Basic Mathematics for Linear Regression and Least Square Method

Basic Mathematics for Linear Regression and Least Square Method


Background

In statistics, linear regression is a linear approach to modeling the relationship between a scalar response and one or more explanatory variables. The case of one explanatory variable is call simple linear regression; for more than one, the process is called multiple linear regression. In linear regression, the relationship are modeled using linear predictor functions whose unknown model parameters are estimated from the data. Such models are called linear models. Most, commonly, the conditional mean of the response given the values of the explanatory variables is assumed to be an affine function of those values. Like all forms of regression analysis, linear regression focuses on the conditional probability distribution of the response given the values of the predictors.
Linear regression was the first type of regression analysis to be studied rigorously, and to be used extensively in practical applications. This is because models which depend linearly on their unknown parameters are easier to fit than models which are non-linearly related to their parameters and because the statistical properties of the resulting estimators are easier to determine.

Mathematical Approach

Linear regression models are often fitted using the least squares approach, but they may also be fitted in other ways, such as by minimizing the “lack of fit” in some other norm (as with least absolute deviations regression), or by minimizing a penalized version of the least squares cost function as in ridge regression (L2-norm penalty) and lasso (L1-norm penalty). Conversely, the least squares approach can be used to fit models that are not linear models. Thus, although the terms “least squares” and “linear model” are closely linked, they are not synonymous.

Least Squares

Background & Founding

The method of least squares grew out of the fields of astronomy and geodesy, as scientists and mathematicians sought to provide solutions to the challenges of navigating the Earth’s oceans during the Age of Exploration. The accurate description of the behavior of celestial bodies was the key to enabling ships to sail in open seas, where sailors could no longer rely on land sightings for navigation.

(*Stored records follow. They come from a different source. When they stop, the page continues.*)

Calculated properties

ordered Sn0.2Si0.8C (space group R3m), boron substitutional on carbon (site 4 of 5), 1 out of 15 | PBE | substitution energy: 1.50 eV
3C-Ag, neutral interstitial carbon, 27-atom simulation cell | WC (remark: doubtful) | density of states within about 0.4 eV of the Fermi level: 0.311 states/eV per atom
ordered Cs0.25K0.75I0.25Br0.75 (space group Pm-3m), neutral potassium vacancy, 32-atom simulation cell | PW91 | net spin moment of the cell: 0.992 μB | largest spin moment on one atom: 0.083 μB
KMo3S3 (space group P63/m) | r²SCAN | calculated gap between filled and empty levels: 0.000 eV
Al2NP (space group P3m1), (11-20) surface, 8.6 Å thick layer | PET-OMAD-S (machine-learned potential) | surface energy: 0.44 J/m2
Sn2PtS4Se2 (space group C2/m), 2D slab, 1L | optB88-vdW (remark: doubtful: it includes the strain energy of another functional's geometry) | formation energy: -0.35 eV/atom
ordered Cd0.25Hg0.5Zn0.25S (space group Amm2) | Stillinger-Weber (force field) | bulk modulus: 67 GPa
HfS2, sheet | TPSS | electron affinity: 5.12 eV
ordered Ga0.25Al0.75 (space group P21/m), (100) surface, 19.9 Å thick layer | PBEsol+D3(BJ) | density of states within about 0.2 eV of the Fermi level: 0.398 states/eV per atom
TiMoRe2 (space group Fm-3m), (110) surface, 6.6 Å thick layer | r2SCAN+SOC | density of states within about 0.2 eV of the Fermi level: 1.044 states/eV per atom
Cu4SnN4 (space group P-43m) | PBE | Poisson's ratio (Hill average): 0.338
GeP3 (space group R-3m), (10-11) surface, 5.1 Å film | PBE | work function: 4.03 eV
ordered Sn0.5Ge0.5O2 (space group Pmn21) | PBEsol | lattice constant a: 3.066 Å | lattice constant b: 9.233 Å | lattice constant c: 4.575 Å
Mg2PdZn (space group P4/mmm), (110) surface, 9.1 Å thick layer | PBEsol | surface energy: 1.07 J/m2
CsCl-type CoAl, (110) surface, 10.0 Å thick layer | PBE | density of states within about 0.2 eV of the Fermi level: 0.587 states/eV per atom
InGa2PAs2 (space group P3m1), selenium substitutional on arsenic (next to 1 Ga and 3 In), doped with 25% selenium | HSE06 (remark: doubtful) | net spin moment of the cell: 0.492 μB | largest spin moment on one atom: 0.070 μB
AgCl, (001) film, about 11 Å thick, with K for the outermost Ag | vdW-DF-cx | ionization potential: 3.14 eV
hexagonal TaSi2, (0001) surface, 11.0 Å thick layer | SevenNet-l3i5 (machine-learned potential) | surface energy: 1.72 J/m2
Ru2IrCo (space group P3m1), gold substitutional on ruthenium (site 2 of 6), doped with 16.7% gold | PBE | density of states within about 0.4 eV of the Fermi level: 1.112 states/eV per atom | spin polarisation near the Fermi level: -1.68 % | net spin moment of the cell: 4.745 μB | largest spin moment on one atom: 1.794 μB
WVS4 (space group P-6m2), neutral sulfur vacancy (next to 3 V), vs. pure elements, 24 atoms/cell | PBE+D3(BJ) | formation energy: 2.08 eV
ordered Ga1.5Al0.5O3 (space group R3), neutral gallium-on-aluminum antisite, vs. pure elements, 40 atoms/cell | LDA (remark: doubtful: it includes the strain energy of another functional's geometry) | formation energy: 2.98 eV
NaCl-type KI | r²SCAN | lattice constant a: 7.095 Å [experiment: a = 7.05 Å (298 K)]
ordered NbAs0.5P0.5 (space group Cm) | PET-OMat-S (machine-learned potential) | shear modulus (Hill average): 96.86 GPa | Young's modulus (Hill average): 244.7 GPa | Poisson's ratio (Hill average): 0.263 | longitudinal speed of sound in a polycrystal: 6.505 km/s | transverse speed of sound in a polycrystal: 3.689 km/s | elastic Debye temperature: 474.8 K
IrPtGe2 (space group Pmn21), (100) surface, 5.5 Å thick layer | PBEsol | work function: 4.78 eV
Simulation summary

BLYP gives a B atom occupying a C lattice site (B(C)) (next to 5 Al) in Hf₂Al₄C₅ [C2/m, No. 12] (site fraction 1/15) a density of states N(E) averaged over approximately E_F ± 0.4 eV of 0.201 states/eV per atom. r2SCAN predicts that Ta2WMoP4 [Cm] has a density of states N(E) averaged over approximately E_F ± 0.4 eV of 0.396 states/eV per atom. PBEsol gives a Cd atom occupying a Cu lattice site (Cd(Cu)) in half-Heusler CuMgSb (site fraction 1/8) a density of states N(E) averaged over approximately E_F ± 0.4 eV of 0.165 states/eV per atom. r2SCAN predicts that ordered Sn₀.₃₇₅Si₀.₆₂₅ [P1, No. 1] has a density of states N(E) averaged over approximately E_F ± 0.4 eV of 0.128 states/eV per atom. rev-vdW-DF2 gives TaWS3Te [P3m1] a density of states N(E) averaged over approximately E_F ± 0.4 eV of 0.445 states/eV per atom. PBEsol predicts that a neutral O monovacancy (V(O)) (6-fold site) in NbRuSr₂O₆ [I4/m, No. 87] (supercell of 30 atoms) has a density of states N(E) averaged over approximately E_F ± 0.4 eV of 0.317 states/eV per atom, a spin polarisation near the Fermi level of -57.10 %, a net spin magnetic moment per cell of 2.986 Bohr magnetons and a largest local spin magnetic moment μ_spin of 0.800 Bohr magnetons. PW91 predicts that Pb₄TaSc [F222, No. 22] has a density of states N(E) averaged over approximately E_F ± 0.4 eV of 0.600 states/eV per atom. PBE predicts that Zn substituting for Be (13-fold site) in CdBe4Au3 [R3] (12.5% Zn) has a density of states N(E) averaged over approximately E_F ± 0.4 eV of 0.217 states/eV per atom. PBEsol gives a (100)-oriented NiPdGe₂ surface [Pmn2₁, No. 31] (5.3 Å thick layer) a density of states N(E) averaged over approximately E_F ± 0.4 eV of 0.476 states/eV per atom. PBEsol predicts that an Al atom occupying a Pb lattice site (Al(Pb)) in ordered PbGe₀.₅Si₂.₅ [Cmm2, No. 35] (with 25% aluminum) has a density of states N(E) averaged over approximately E_F ± 0.4 eV of 0.199 states/eV per atom. PBE gives V₂ErGdO₈ [I4̄m2, No. 119] a density of states N(E) averaged over approximately E_F ± 0.4 eV of 0.376 states/eV per atom, a spin polarisation near the Fermi level of -99.92 %, a largest local spin magnetic moment μ_spin of 6.822 Bohr magnetons and a mixing energy relative to ErVO₄ and GdVO₄ in the I41/amd structure of 2.255 meV atom⁻¹. optB88-vdW predicts that a neutral Pd-on-Se antisite in orthorhombic PdSe2 [Pbca] (24-atom cell) (remark: doubtful: the average over energy may be far from the value at the Fermi level itself, and can even change the other way) has a density of states N(E) averaged over approximately E_F ± 0.4 eV of 0.617 states/eV per atom.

First-principles data

Formula & Symmetry & System & Functional & Remark & Electron affinity [eV] \\
\hline
MgHg$_2$SeTe$_2$(010) slab & No. 8 & 9.0 Å film & MS0 & - & 4.12 \\
Rb$_2$TeCl$_2$Br$_4$(101) slab & No. 87 & 6.1 Å film & rev-vdW-DF2 & - & 3.93 \\
HgS(100) slab & No. 31 & 9.6 Å film & PBEsol & - & 5.05 \\
Bi$_2$In$_2$Sb$_2$Te$_9$ & - & sheet & PBEsol & - & 4.75 \\
ordered Ga$_{0.5}$Al$_{0.5}$BP$_2$(010) slab & No. 8 & 8.7 Å film & r²SCAN+D3(BJ)-ATM & - & 4.65 \\
ordered Mg$_{0.5}$Zn$_{0.5}$Sn$_2$O$_3$ & - & neutral antisite Zn on the Sn sublattice (ZnSn) (site 2 of 4) in a sheet, 36-atom cell & HSE03 & doubtful & 2.49 \\
Ag$_2$GeTe$_3$(010) slab & No. 36 & 11.4 Å film & HSE06 & - & 4.39 \\
ordered Sn$_{0.5}$Ge$_{0.5}$(100) slab & No. 4 & 12.6 Å film, hydrogen-capped & HSE06 & - & 3.96 \\
Hf4ZrS8Te2 & C2/m & sheet, 2 layers & HSE06+D3 & - & 4.86 \\
HgZn$_2$SSe$_2$(010) slab & No. 8 & 4.0 Å film & HSE06 & - & 3.46 \\
wolframite-type ScNbO$_4$(010) slab & - & 5.7 Å film & r²SCAN & - & 3.73 \\
CuSnSb(110) slab & No. 216 & 6.9 Å film & TASK & - & 3.98 \\
ordered In$_{0.5}$Ga$_{0.5}$P$_{0.75}$As$_{0.25}$(010) slab & No. 8 & 8.1 Å film & HISS & - & 3.50 \\
Gd$_2$ZrO$_5$(001) slab & No. 63 & 16.3 Å film & r²SCAN & - & 0.96 \\
Pb$_2$CdSeTe$_2$(11$\bar{2}$0) slab & No. 156 & 4.4 Å film & HSE06 & - & 3.57 \\
In$_2$S$_3$ & - & sheet & LDA & - & 5.24 \\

We ran SevenNet-l3i5 (machine-learned potential) on Hf4 S4 Se1 Te3 (P1) (remark: doubtful: it includes the strain energy of another functional's geometry) and found that its energy of mixing from HfSSe and HfSTe in the C2/m structure is 2.188 meV/atom.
Computed values

Crystal, Symmetry, Case, Functional, Remark, Result, measured
Zn2CdTe3, C2221, biaxially strained by +2.25% in the (100) plane, r²SCAN, -, unit-cell edge length a 6.111 Å; lattice parameter b 19.14 Å; length of lattice vector c 6.394 Å; mass density 5.558 g/cm³; mean nearest-neighbour distance 2.699 Å; shortest Zn–neighbor distance in the first coordination shell 2.669 Å, -
TaV, P-3m1, -, rSCAN, -, E_form 0.37 eV per atom, -
Sn6Ni2Co, I4/mmm, -, PBEsol, -, calculated bandgap 0.00 eV, -
In5N2P3, Imm2, -, MACE-MPA-0 (machine-learned potential), -, E_form -0.02 eV per atom, -
InGaZnO4 (IGZO), R3m, biaxially strained by -0.8% in the (0001) plane, PBE, -, total energy per atom referenced to zero strain 1.247 meV/atom; avg. in-plane stress (+ = tension) -2.093 GPa, -
Rb2S3 (rubidium trisulfide), Cmc21, biaxially strained by +1% in the (100) plane, LDA, -, calculated bandgap 1.15 eV, -
alpha-lithium aluminate, -, biaxially strained by +1% in the (0001) plane, WC, without LO-TO splitting, top zone-centre optical mode 711 1/cm, -
Ga2AlNBi2, I-4m2, -, PBE, -, mean atomic volume 24.6 A^3/atom, -
MoSeTe, P-3m1, -1.2% biaxial strain in the (0001) plane, LDA, -, calculated bandgap 0.46 eV, -
Zr4MoN5, C2/m, using the HfZr4N5 cell parameters, r²SCAN, -, calculated bandgap 0.00 eV, -
AuTe2I, Pmma, -2.4% axial strain in the [010] direction, PBEsol, doubtful, density of electronic states g(E) within roughly 0.2 eV on either side of the Fermi level 0.100 states/eV per atom, -
Nb2TaZrN4, P3m1, -, r²SCAN, -, unit-cell edge length a 3.009 Å; length of lattice vector c 11.18 Å; mass density 9.742 g/cm³; mean nearest-neighbour distance 2.210 Å; shortest N–neighbor distance in the first coordination shell 2.183 Å; longest N bond length in the first coordination shell 2.282 Å, -
stishovite (silica), -, -, PBEsol, -, K_0 294 GPa, "bulk modulus = 316 GPa (stishovite, adiabatic)"
Sr2TiBiSe6, P4/mmm, -, SevenNet-l3i5 (machine-learned potential), -, E_form -0.94 eV per atom, -
Sn3GeO4, Cm, -, rev-vdW-DF2, -, effective mass of electrons 0.33 m0, -
In3PSb2, Cmcm, -, LDA, doubtful: it includes the strain energy of another functional's geometry, energy relative to the ordered I4/mmm structure -25.91 meV/atom, -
Computed values

When Hf3MoW2N6 (space group R32) is calculated with HSE06 hybrid DFT, the average DOS within approximately ±0.4 eV of the Fermi level is 0.315 states/eV per atom and the highest Gamma-point phonon wavenumber of the calculated cell is 635.2 1/cm.
We ran evGW0@r2SCAN on NaScS2 (space group No. 164) and found that its calculated Eg (direct) is 4.718 eV.
We ran DFT (PBEsol) on ordered Ta0.5Nb2.5In (space group No. 139) and found that its minimum optical phonon frequency ω_min at the Γ point (imaginary modes negative) is 89.41 1/cm.
We ran PET-OMat-S (machine-learned potential) on RhNiCuSn (space group No. 216) and found that its mean atomic volume is 14 Å^3/atom.
When SiGe3Cl8 (space group Pm) is calculated with r2SCAN+D3(BJ), the electron effective mass m* is 0.31 m_0.
We ran PBEsol on HSE06 bands with spin–orbit coupling on Ba2SrSb2 (space group P-3m1) and found that its isotropically averaged electron mobility μe at room temperature is 92.47 cm2/V·s, its electron mobility in the ab plane at room temperature is 94.30 cm2/V·s, its μe along c at room temperature is 88.81 cm2/V·s, its hole mobility at room temperature averaged over x, y and z is 80.46 cm2/V·s, its hole drift mobility μp (⊥ c, T = 300 K) is 41.36 cm2/V·s and its c-axis μp at room temperature is 158.7 cm2/V·s.
We ran HSE06 hybrid DFT on YPdZn4 (space group No. 160) and found that its mean atomic volume is 17 Å^3/atom.
We ran PET-OMat-S (machine-learned potential) on YGaN2 (space group No. 160) (constrained to the ScGaN2 lattice) (remark: without LO-TO splitting) and found that its top zone-centre optical mode is 762 1/cm.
Calculated properties

Formula  Space group  Case  Theory  Result
CsAgUTe₃  No. 63  (010) surface plane, terminated by a half layer of Cs over 2 Te  r2SCAN+rVV10  on-site magnetic moment μ of the outermost U atoms 2.19 Bohr magnetons
beta-Si3N4  P63/m  interstitial Ag  r2SCAN with HSE06 band edges  0–0 transition energy for hole capture starting from charge state 0 4.45 eV; relaxation energy for hole capture in charge state 0 0.87 eV; average phonon energy for hole capture in charge state 0 78 meV; lower bound on the HR factor for hole capture at charge 0 11.2; classical activation energy for non-radiative capture of a hole by the defect with charge 0 3.69 eV; peak photon energy emitted if hole capture by the 0 charge state is radiative 3.58 eV
ScRh₂Al  No. 225  (100) surface plane, terminated by 2 Rh over ScAl and, on the other side, terminated by ScAl over 2 Rh  DFT (r2SCAN)  γ_avg 2.50 J/m²; directionally averaged mean tensile surface stress f 2.3 N/m
Ba3MgRu2O9  P63/mmc  (10-10) surface, ending in half a plane of Ba2Mg2 over O, from the bulk band edges  DFT (r2SCAN)  electron affinity χ 2.31 eV
Zn₄(P₂S₆)₃  No. 12  P vacancy (V_P), site 4i at 0.02 0 0.85  r2SCAN+rVV10 with HSE06 band edges  number of unpaired electrons in the +1 charge state 0.00; number of unpaired electrons in the 0 charge state 1; number of unpaired electrons in the -1 charge state 0.00
YbNi4Cd  F-43m  (100) surface, ending in 2 Ni over Yb  DFT (r2SCAN)  electron work function 4.22 eV
Tl₂CeP₂S₇  No. 14  (001) surface plane, terminated by TlS over P  r2SCAN+rVV10  outward displacement of the outermost S atoms relative to the slab centre -0.10 angstrom; outward displacement of the outermost Tl atoms relative to the slab centre -0.64 angstrom
SbS₂  No. 12  S vacancy (V_S), site 4i at 0.42 0 0.45  DD-RSH-CAM  E(0/-2) - E_VBM 1.23 eV; E_CBM - E(0/-2) 0.50 eV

Computed values

YBS3 (C2/m), +0.75% biaxial strain in the (001) plane / HSE06 (remark: without LO-TO splitting) / highest zone-center phonon frequency: 702 cm-1
CdSc4C2S (P-6m2) / PET-OMat-S (machine-learned potential) (remark: without LO-TO splitting) / highest zone-center phonon frequency: 511 cm-1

Ruddlesden-Popper SnBa₂O₄ by SCAN => electron effective mass m* 0.39 m0
tetragonal In₄B₂Sb₃As₃ in P4̄m2, tetragonal by r2SCAN => mean density of states in a window of roughly ±0.4 eV centred on EF 0.135 states/eV per atom, GH 27.12 GPa, Young's modulus (Voigt–Reuss–Hill average) 70.89 GPa, elastic modulus C11 92.55 GPa, elastic modulus C12 42.75 GPa, elastic modulus C13 45.49 GPa
LiCaCl3 in Cmc21 by rev-vdW-DF2 (remark: doubtful) => hole effective mass mh* harmonically averaged over directions 2.458 m0
orthorhombic NiIr₄Ru in Amm2, orthorhombic by vdW-DF => mean density of states in a window of roughly ±0.2 eV centred on EF 1.310 states/eV per atom
hexagonal FeMnGe, +2% [11̄00] uniaxial strain by PBEsol => volume 12 Å3/atom
Ti3RuZn2 in P4/mmm, +3% uniaxial strain along [001] by r2SCAN => lattice parameter a 3.073 Å, c-axis lattice parameter 9.609 Å, volumetric mass density 6.873 g/cm^3, mean nearest-neighbor separation 2.686 Å, shortest bond length from Ru to its first coordination sphere 2.652 Å, longest Ru–neighbour distance in the first coordination sphere 2.652 Å
tetragonal AlW₄Mo₅ in P4/mmm, tetragonal by PBEsol (remark: without LO-TO splitting) => maximum zone-center phonon frequency (no LO-TO splitting) 312 cm⁻¹
orthorhombic Pb₄Mn in Fmmm, orthorhombic, (001) biaxial strain, ε = -2% by r2SCAN (remark: not the ground state) => highest spin magnetic moment among all atomic sites 3.923 Bohr magnetons, elastic strain energy 7.508 meV/atom, avg. in-plane stress (+ = tension) -1.745 GPa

First-principles data

We ran r²SCAN+rVV10 on hexagonal BaGeSb in P-6m2, hexagonal and found that its DOS at E_F is 0.43 per eV per atom. When cubic samarium rhodium carbide SmRh3C in Pm-3m, cubic is calculated with r2SCAN, the DOS at E_F is 0.12 per eV per atom. We ran r2SCAN on tetragonal Sc5Ni2Bi intermetallic in I4/mcm, tetragonal and found that its DOS at E_F is 0.88 per eV per atom. We ran r2SCAN on tetragonal lanthanum rhodium antimonide La2Rh2Sb in P4/mbm, tetragonal and found that its DOS at E_F is 0.65 per eV per atom. We ran r2SCAN on orthorhombic magnesium hafnium nitride MgHf3N in Cmcm, orthorhombic and found that its DOS at E_F is 0.52 per eV per atom. We ran r2SCAN on tetragonal magnesium rhodium silicide Mg2RhSi2 in P4/mbm, tetragonal and found that its DOS at E_F is 0.17 per eV per atom. We ran r2SCAN on tetragonal TaRhAu2 intermetallic in I-4m2, tetragonal and found that its DOS at E_F is 0.53 per eV per atom. We ran r2SCAN on La5Mg3 in P4/mmm and found that its DOS at E_F is 0.89 per eV per atom. When rhombohedral Y2Co5Ga2 intermetallic in R-3m, rhombohedral is calculated with r2SCAN, the DOS at E_F is 0.60 per eV per atom. We ran r2SCAN on rhombohedral titanium tin sulfide TiSnS2 in R-3m, rhombohedral and found that its DOS at E_F is 0.57 per eV per atom. We ran r2SCAN on Rb2Cd3ScF12 in R-3m and found that its DOS at E_F is 0.13 per eV per atom. When CaY4Mg5 in P4/mmm is calculated with r2SCAN, the DOS at E_F is 0.85 per eV per atom.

The first clear and concise exposition of the method of least squares was published by Legendre in 1805.[8] The technique is described as an algebraic procedure for fitting linear equations to data and Legendre demonstrates the new method by analyzing the same data as Laplace for the shape of the earth. The value of Legendre’s method of least squares was immediately recognized by leading astronomers and geodesists of the time.[citation needed]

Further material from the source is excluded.